Today, a panel, headed by Mr Justice Burton, made declarations that the Wilson Doctrine applies only to targeted, and not incidental, interception of Parliamentary communications, but that it has no legal effect, save that in practice the Security and Intelligence Agencies must comply with their own guidance.

The Wilson doctrine, implemented by prime minister Harold Wilson in November 1966, lay down the policy of no tapping of the phones of MPs or members of the House of Lords, unless there is a major national emergency, and that any changes to the policy will be reported by the prime minister to Parliament.

Once the Parliament members discovered they too could be subjected to GCHQ’s “blanket surveillance,” they moved quickly.

MPs are to hold an emergency debate on the Wilson doctrine, amid fears the convention designed to prevent politicians’ communications being spied upon is “dead”.

[…]

Shadow Commons leader Chris Bryant led a successful application in the Commons for an emergency debate in response to Wednesday’s judgment.

The debate has been allocated up to three hours on Monday, October 19.

When it’s just the general public and foreign citizens of dozens of nations, politicians generally agree there’s a “debate” to be had over dragnet surveillance. The debate then takes place with minimal input from those affected and tends to include large amounts of terrorist fear-mongering and quibbling over how much exactly national security agencies should be allowed to get away with. (As much as possible, usually. Especially when the fear-mongering side has the floor.)

When it’s those up top discovering they, too, might be subject to the same surveillance they’ve inflicted on the rest of the nation (and foreigners who have been granted no rights whatsoever), they step all over themselves in their haste to “debate” the side of the issue that states they should continue to be excepted from the laws that apply to everyone else.
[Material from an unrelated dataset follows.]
Within r2SCAN, CaMg3O4 (No. 47) is found to have a zz component of the Ca electric-field-gradient tensor in its principal axis system of 3.01 ×10²¹ V/m², an EFG asymmetry parameter η at the Ca site of 0.71, a magnitude of CQ(Ca) of 2.97 MHz and a highest nuclear quadrupole resonance frequency of calcium of 0.603 MHz. Within r2SCAN+U, wolframite-type NiMoO4 is found to have a zz component of the Ni electric-field-gradient tensor in its principal axis system of -0.39 ×10²¹ V/m², an EFG asymmetry parameter η at the Ni site of 0.51, a magnitude of CQ(Ni) of 1.53 MHz, a highest nuclear quadrupole resonance frequency of nickel of 0.798 MHz, a zz component of the Mo electric-field-gradient tensor in its principal axis system of 10.1 ×10²¹ V/m² and an EFG asymmetry parameter η at the Mo site of 0.88. Within r2SCAN+U, Pb2Ni(PO4)2 (No. 14) is found to have a zz component of the Ni electric-field-gradient tensor in its principal axis system of -2.81 ×10²¹ V/m², an EFG asymmetry parameter η at the Ni site of 0.29, a magnitude of CQ(Ni) of 11.0 MHz and a highest nuclear quadrupole resonance frequency of nickel of 5.59 MHz. Within r2SCAN+U, Fr2RbMoF6 (No. 225) is found to have a zz component of the Fr electric-field-gradient tensor in its principal axis system of 0.00 ×10²¹ V/m², a zz component of the Rb electric-field-gradient tensor in its principal axis system of 0.00 ×10²¹ V/m², a zz component of the Mo electric-field-gradient tensor in its principal axis system of 0.00 ×10²¹ V/m², a zz component of the F electric-field-gradient tensor in its principal axis system of 6.29 ×10²¹ V/m² and an EFG asymmetry parameter η at the F site of 0.00. NaHSO4·H2O (Cc) was studied in r2SCAN, where its zz component of the Na electric-field-gradient tensor in its principal axis system equals -1.00 ×10²¹ V/m², its EFG asymmetry parameter η at the Na site equals 0.42, its magnitude of CQ(Na) equals 2.52 MHz, its highest nuclear quadrupole resonance frequency of sodium equals 1.30 MHz, its zz component of the S electric-field-gradient tensor in its principal axis system equals 5.64 ×10²¹ V/m² and its EFG asymmetry parameter η at the S site equals 0.12. V2GaAl2 (C2/c) was studied in r2SCAN, where its zz component of the V electric-field-gradient tensor in its principal axis system equals 3.31 ×10²¹ V/m², its EFG asymmetry parameter η at the V site equals 0.87, its magnitude of CQ(V) equals 4.17 MHz, its highest nuclear quadrupole resonance frequency of vanadium equals 0.821 MHz, its zz component of the Ga electric-field-gradient tensor in its principal axis system equals 9.64 ×10²¹ V/m² and its EFG asymmetry parameter η at the Ga site equals 0.31. Y5Sb3 (No. 193) was studied in r2SCAN+rVV10, where its zz component of the Sb electric-field-gradient tensor in its principal axis system equals 6.68 ×10²¹ V/m², its EFG asymmetry parameter η at the Sb site equals 0.18, its magnitude of CQ(Sb) equals 87.7 MHz and its highest nuclear quadrupole resonance frequency of antimony equals 26.1 MHz. Within r2SCAN+U, hulsite (Fe3O2(BO3)) is found to have a zz component of the B electric-field-gradient tensor in its principal axis system of 2.65 ×10²¹ V/m², an EFG asymmetry parameter η at the B site of 0.04, a magnitude of CQ(B) of 2.60 MHz and a highest nuclear quadrupole resonance frequency of boron of 1.30 MHz. Y3ZrBi5 (No. 193) was studied in r2SCAN+rVV10, where its zz component of the Y electric-field-gradient tensor in its principal axis system equals 1.79 ×10²¹ V/m², its EFG asymmetry parameter η at the Y site equals 0.89, its zz component of the Zr electric-field-gradient tensor in its principal axis system equals -7.43 ×10²¹ V/m², its EFG asymmetry parameter η at the Zr site equals 0.00, its magnitude of CQ(Zr) equals 31.6 MHz and its highest nuclear quadrupole resonance frequency of zirconium equals 9.48 MHz. Within r2SCAN, NaInCr4S8 (No. 216) is found to have a zz component of the Na electric-field-gradient tensor in its principal axis system of 0.00 ×10²¹ V/m², a zz component of the In electric-field-gradient tensor in its principal axis system of 0.00 ×10²¹ V/m², a zz component of the Cr electric-field-gradient tensor in its principal axis system of -1.28 ×10²¹ V/m², an EFG asymmetry parameter η at the Cr site of 0.00, a magnitude of CQ(Cr) of 4.64 MHz and a highest nuclear quadrupole resonance frequency of chromium of 2.32 MHz. YMg2ZrAu4 (P4/mmm) was studied in r2SCAN, where its zz component of the Y electric-field-gradient tensor in its principal axis system equals -0.08 ×10²¹ V/m², its EFG asymmetry parameter η at the Y site equals 0.00, its zz component of the Zr electric-field-gradient tensor in its principal axis system equals -0.23 ×10²¹ V/m², its EFG asymmetry parameter η at the Zr site equals 0.00, its magnitude of CQ(Zr) equals 0.993 MHz and its highest nuclear quadrupole resonance frequency of zirconium equals 0.298 MHz. Within r2SCAN, K2Ag2Au (No. 71) is found to have a zz component of the K electric-field-gradient tensor in its principal axis system of -1.38 ×10²¹ V/m², an EFG asymmetry parameter η at the K site of 0.50, a magnitude of CQ(K) of 2.01 MHz, a highest nuclear quadrupole resonance frequency of potassium of 1.04 MHz, a zz component of the Ag electric-field-gradient tensor in its principal axis system of 13.5 ×10²¹ V/m² and an EFG asymmetry parameter η at the Ag site of 0.58. Within r2SCAN+U, BaFe3(CO3)4 (No. 146) is found to have a zz component of the Ba electric-field-gradient tensor in its principal axis system of -7.54 ×10²¹ V/m², an EFG asymmetry parameter η at the Ba site of 0.00, a magnitude of CQ(Ba) of 43.0 MHz, a highest nuclear quadrupole resonance frequency of barium of 21.5 MHz, a zz component of the Fe electric-field-gradient tensor in its principal axis system of 20.3 ×10²¹ V/m² and an EFG asymmetry parameter η at the Fe site of 0.04. Na2TeO4 (No. 60) was studied in r2SCAN, where its zz component of the Te electric-field-gradient tensor in its principal axis system equals 12.1 ×10²¹ V/m² and its EFG asymmetry parameter η at the Te site equals 0.76. C14H9Cl2N (No. 2) was studied in r2SCAN+rVV10, where its zz component of the N electric-field-gradient tensor in its principal axis system equals -9.32 ×10²¹ V/m², its EFG asymmetry parameter η at the N site equals 0.09, its magnitude of CQ(N) equals 4.61 MHz and its highest nuclear quadrupole resonance frequency of nitrogen equals 3.56 MHz. Within r2SCAN, Cs3YF7 (No. 8) is found to have a zz component of the Y electric-field-gradient tensor in its principal axis system of 4.58 ×10²¹ V/m² and an EFG asymmetry parameter η at the Y site of 0.06. CaLa4Cu6S10 (P-1) was studied in r2SCAN, where its zz component of the Ca electric-field-gradient tensor in its principal axis system equals 1.10 ×10²¹ V/m², its EFG asymmetry parameter η at the Ca site equals 0.21, its magnitude of CQ(Ca) equals 1.09 MHz and its highest nuclear quadrupole resonance frequency of calcium equals 0.232 MHz. Sr2NH (No. 166) was studied in r2SCAN, where its zz component of the Sr electric-field-gradient tensor in its principal axis system equals 4.50 ×10²¹ V/m², its EFG asymmetry parameter η at the Sr site equals 0.00, its magnitude of CQ(Sr) equals 33.2 MHz, its highest nuclear quadrupole resonance frequency of strontium equals 5.53 MHz, its zz component of the N electric-field-gradient tensor in its principal axis system equals 1.31 ×10²¹ V/m² and its EFG asymmetry parameter η at the N site equals 0.00. Within r2SCAN, YTiGe (No. 139) is found to have a zz component of the Y electric-field-gradient tensor in its principal axis system of -1.52 ×10²¹ V/m², an EFG asymmetry parameter η at the Y site of 0.00, a zz component of the Ti electric-field-gradient tensor in its principal axis system of -0.30 ×10²¹ V/m², an EFG asymmetry parameter η at the Ti site of 0.08, a magnitude of CQ(Ti) of 1.81 MHz and a highest nuclear quadrupole resonance frequency of titanium of 0.387 MHz. Within r2SCAN+rVV10, CrTa4Te4 (Pbam) is found to have a zz component of the Cr electric-field-gradient tensor in its principal axis system of 3.41 ×10²¹ V/m², an EFG asymmetry parameter η at the Cr site of 0.13, a magnitude of CQ(Cr) of 12.4 MHz and a highest nuclear quadrupole resonance frequency of chromium of 6.20 MHz. Within r2SCAN, Ta3MnRu4 (No. 47) is found to have a zz component of the Mn electric-field-gradient tensor in its principal axis system of -0.97 ×10²¹ V/m², an EFG asymmetry parameter η at the Mn site of 0.58, a magnitude of CQ(Mn) of 7.73 MHz and a highest nuclear quadrupole resonance frequency of manganese of 2.19 MHz. Within r2SCAN, CaCoGa3 (No. 107) is found to have a zz component of the Ca electric-field-gradient tensor in its principal axis system of 1.69 ×10²¹ V/m², an EFG asymmetry parameter η at the Ca site of 0.07, a magnitude of CQ(Ca) of 1.66 MHz, a highest nuclear quadrupole resonance frequency of calcium of 0.356 MHz, a zz component of the Co electric-field-gradient tensor in its principal axis system of 2.56 ×10²¹ V/m² and an EFG asymmetry parameter η at the Co site of 0.15. Within r2SCAN, K2Mg(NH2)4 (P21/c) is found to have a zz component of the Mg electric-field-gradient tensor in its principal axis system of -0.60 ×10²¹ V/m², an EFG asymmetry parameter η at the Mg site of 0.52, a magnitude of CQ(Mg) of 2.87 MHz and a highest nuclear quadrupole resonance frequency of magnesium of 0.822 MHz. Within r2SCAN, monazite-type PrVO4 is found to have a zz component of the V electric-field-gradient tensor in its principal axis system of -4.25 ×10²¹ V/m², an EFG asymmetry parameter η at the V site of 0.74, a magnitude of CQ(V) of 5.35 MHz and a highest nuclear quadrupole resonance frequency of vanadium of 1.08 MHz.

One MP even portrayed the special Parliament members-only surveillance exceptions to be essential for the continued representation of the public that was never included in the government’s “gentleman’s agreement” with its spy agency.
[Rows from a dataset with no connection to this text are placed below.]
## atomic oxygen on a Ru monolayer on Rh/Ru(0001) at a strain of +1%
r²SCAN (our DFT code, free layers: 2, k points: 12, layers: 4) results
incremental adsorption energy of O from 1/2 to 1 ML coverage: -1.99 eV

## oxygen adsorbed on W(110) strained by -2%
the mean of r²SCAN and BEEF-vdW results
incremental adsorption energy of O from 1/2 to 1 ML coverage: -3.47 eV
energy cost of switching the first and second atomic layers with O on the surface: 0.00 eV/atom

## O adsorbed on monolayer Re on W(110) under +1% strain
r²SCAN (our DFT code, free layers: 2, k points: 12, layers: 4) results
incremental adsorption energy of O from 1/2 to 1 ML coverage: -3.00 eV

## O on the Ru(0001)-supported Re monolayer with an interlayer of Co
the mean of r²SCAN and BEEF-vdW results
incremental adsorption energy of O from 1/2 to 1 ML coverage: -3.13 eV
energy cost of switching the first and second atomic layers with O on the surface: -0.12 eV/atom

## oxygen on a monolayer of Al on Pd on Al(111) at +2% strain
HSE06 (our DFT code) results
incremental adsorption energy of O from 1/2 to 1 ML coverage: -5.57 eV

## oxygen adsorbed on V(110) strained by +2%
r²SCAN (VASP, four layers) results
incremental adsorption energy of O from 1/2 to 1 ML coverage: -4.00 eV

## oxygen on a monolayer of Ru on Ir on Rh(111) at +2% strain
RPA (VASP, free layers: 2, k points: 12, layers: 4) results
incremental adsorption energy of O from 1/2 to 1 ML coverage: -1.73 eV

## atomic oxygen on a Re monolayer on Ir/Re(0001) at a strain of +6%
HSE06 (our DFT code, free layers: 4, k points: 12, layers: 7) results
incremental adsorption energy of O from 1/2 to 1 ML coverage: -3.39 eV

## O adsorbed on monolayer Pd on Ru(0001) under +0.8% strain
r²SCAN (our DFT code, four layers) results
incremental adsorption energy of O from 1/2 to 1 ML coverage: 0.97 eV

## O adsorbed on monolayer Co on Ni(111) under -2% strain
HSE06 (VASP, free layers: 2, layers: 4) results
incremental adsorption energy of O from 1/2 to 1 ML coverage: 0.28 eV

## O adsorbed on monolayer Co on Ir(111) under -4.8% strain
RPA (GPAW, free layers: 2, layers: 4) results
incremental adsorption energy of O from 1/2 to 1 ML coverage: -1.19 eV

## oxygen adsorbed on Zr(0001) strained by +0.7%
RPA (GPAW, free layers: 2, layers: 4) results
incremental adsorption energy of O from 1/2 to 1 ML coverage: -5.42 eV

Mr Bryant said the judgment had resulted in an “ambiguity” which needed to be cleared up urgently, adding it had also cast doubt on the protections supposedly afforded by the convention.

Earlier, the Labour frontbencher told the Commons: “The right of members of this House to be able to represent their constituents without fear or favour is intrinsic to our democracy.”

Right now, though, most of these legislators are only representing themselves. If their constituents can be subjected to both targeted and incidental collections, so should they. If they want the ability to advocate on behalf of the public without fear of someone reading their emails over their shoulder, the first thing they should do is expand this protection to constituents who are not currently under investigation or suspected of terrorist activity. Because as of right now, the only message this “emergency debate” sends is that the public’s representatives wish to continue cloaking themselves in privilege and hypocrisy.